Towards the end of October last year, I wrote a column for USA Today on bag skates. Please note that we’re basically at the same part of the schedule.

This is the time of the year is where we start to see a lull – everybody comes out of the gates like gangbusters to start the year. You’re jockeying for position on the depth chart, you want to get off to a good start, and you don’t want your team to dig a big hole.


But as stats and standings start to take shape, you come to find out you just can’t keep up that pace. You’ve been playing your hardest, accumulating bruises and accruing travel miles for awhile, which means that some days it’s all-too-easy to not mentally prepare like you did early in the season.

Your coach sees this in your effort or focus, and bam, it’s punishment time.

So, the bag skate: does it actually do anything?

….I really have no idea. How helpful was that?! (Read Tarik El-Bashir and Katie Carrera of the Washington Post if you want to read more about that idea.)

But, there are two reason they’re always going to be a thing that happens, and why this debate will repeatedly resurface around this time of year:

1) The timing. Late in the season, you can’t bag skate the boys, even if their focus and effort are off. You’re moving closer to playoffs. There are more injured guys, so the healthy guys are playing more minutes. You need your healthy bodies to not get run down.

2) You need the team to know that if need be, you will discipline, and that you are in charge. You need to set the tone early in the season that you notice when they slack off even a little bit, so hey – “everybody on the line.”

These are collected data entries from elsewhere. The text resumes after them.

Machine-learning estimates, not calculations

## Pnma IrSi(010) on P63/mmc Sr(0001)
ML-estimated r²SCAN+rVV10 results
work of separation: 2.54 J/m²

## P-6m2 MoC(10-11) on Cmcm NiB(110)
ML-estimated r²SCAN+rVV10 results
work of separation: 5.15 J/m²

## tetragonal YSi2(001)/tetragonal BaNb4O6(001)
ML-estimated r²SCAN+rVV10 results
work of separation: 1 J/m²

## RuAl(110) on CoSi2(110) (fluorite structure)
ML-estimated r²SCAN+rVV10 results
remark: this method has passed no lab check, and failed one on pairs that react
work of separation: 4.24 J/m²

## hexagonal Hf(10-11)/hexagonal Mg(10-11)
ML-estimated r²SCAN+rVV10 results
work of separation: 2.76 J/m²

## β-gallia-type Al2O3(100) covered by Pt3Sn(111)
ML-estimated r²SCAN+rVV10 results
remark: this method failed a lab check: a work of adhesion's change between two substrates
work of separation: 0.6 J/m²

## orthorhombic VB(001)/C49 ZrSi2(021)
ML-estimated r²SCAN+rVV10 results
work of separation: 3.77 J/m²

## tetragonal Na2HgO2(001)/trigonal ZrS2(0001)
ML-estimated r²SCAN+rVV10 results
work of separation: 0.39 J/m²

## I4/m Ti5Te4(110) on Fm-3m CoSi2(110)
ML-estimated r²SCAN+rVV10 results
work of separation: 1.43 J/m²

## L10 MnPt(001)/cubic Cu3TaSe4(100)
ML-estimated r²SCAN+rVV10 results
remark: this method failed a lab check: work of separation
work of separation: 1.48 J/m²

## cubic KCl(110)/tetragonal Th2N2Te(103)
ML-estimated r²SCAN+rVV10 results
work of separation: 0.42 J/m²

## Pm-3m ThRh3(100) on Pnma NiSi(011)
ML-estimated r²SCAN+rVV10 results
work of separation: 4.97 J/m²

## I4/mcm TiSb2(112) on P42/mnm Ti2N(210)
ML-estimated r²SCAN+rVV10 results
work of separation: 2.88 J/m²

## tetragonal NbAs(001)/tetragonal ZnGeP2(100)
ML-estimated r²SCAN+rVV10 results
remark: this method failed a lab check: work of separation
work of separation: 3.29 J/m²

## rhombohedral BaTiF6(01-12)/zinc-blende ZnTe(110)
ML-estimated r²SCAN+rVV10 results
work of separation: 0.21 J/m²

## tetragonal TaO2(100)/pyrite-type PdAs2(111)
ML-estimated r²SCAN+rVV10 results
work of separation: 1.11 J/m²

## I4/mcm V5Si3(101) on Pnnm OsSb2(010)
ML-estimated r²SCAN+rVV10 results
remark: this method failed a lab check: work of separation
work of separation: 2.59 J/m²

## C49 ZrSi2(001)/hexagonal Tb(10-10)
ML-estimated r²SCAN+rVV10 results
work of separation: 2.99 J/m²

## rhombohedral KErS2(10-14)/tetragonal CdSnAs2(110)
ML-estimated r²SCAN+rVV10 results
work of separation: 0.49 J/m²

## Im-3m K(100) on I4/mmm K2MgH4(001)
ML-estimated r²SCAN+rVV10 results
remark: this method failed a lab check: work of separation
work of separation: 0.17 J/m²

## orthorhombic BaSiO3(001)/chalcopyrite CuBS2(101)
ML-estimated r²SCAN+rVV10 results
work of separation: 0.89 J/m²

## Pm-3m K3AuO(110) on P2/c InNbO4(010)
ML-estimated r²SCAN+rVV10 results
work of separation: 0.44 J/m²

## CeO2(110) covered by TiAl(101)
ML-estimated r²SCAN+rVV10 results
remark: this method failed a lab check: a work of adhesion's change between two substrates
work of separation: 2.28 J/m²

## cubic GaSb(100)/rhombohedral NaRhO2(10-14)
ML-estimated r²SCAN+rVV10 results
work of separation: 1.34 J/m²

That’s the “open those lungs up” pose.

You can’t just sit back as a coach and get run over, let your team take nights off and hope to get ‘em next time, so at least a bag skate is taking action.

For the guys in the room, it doesn’t seem to have much effect one way or the other. It always feels good to have put in the work once practice is over, and it’s just one more thing you’ve been through as a team. No individual holds grudges, since you all went through it.

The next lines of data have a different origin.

Machine-learning estimates, not calculations

## α-quartz SiO2 (P3221), nearest-neighbor pair of a Li interstitial and Al replacing a Si atom
estimated HSE06 results
remark: shallow levels aren't counted
thermodynamic charge transition level (0/-2) from the valence band: 7.54 eV

## 4H-SiC, complex of the Mn interstitial and the Cr_i defect at nearest-neighbour separation
ML-predicted HSE06 results
remark: shallow levels aren't counted
ε(+3/+2) referenced to the valence band edge: 0.5 eV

Guys might be bitter at the time, but there’s just no way out of it. You pull up your bootstraps, listen to the man in charge, and get that extra cardio in.

Then again, there is the possibility I’m wrong, and they have a raging negative effect - if you read the previous article I wrote on bag skating, note one thing: the two coaches who were putting their team through the paces at this time last year? Todd Richards of the Minnesota Wild, and Ken Hitchcock of the Columbus Blue Jackets.

Maybe Boudreau should’ve given them the day off instead.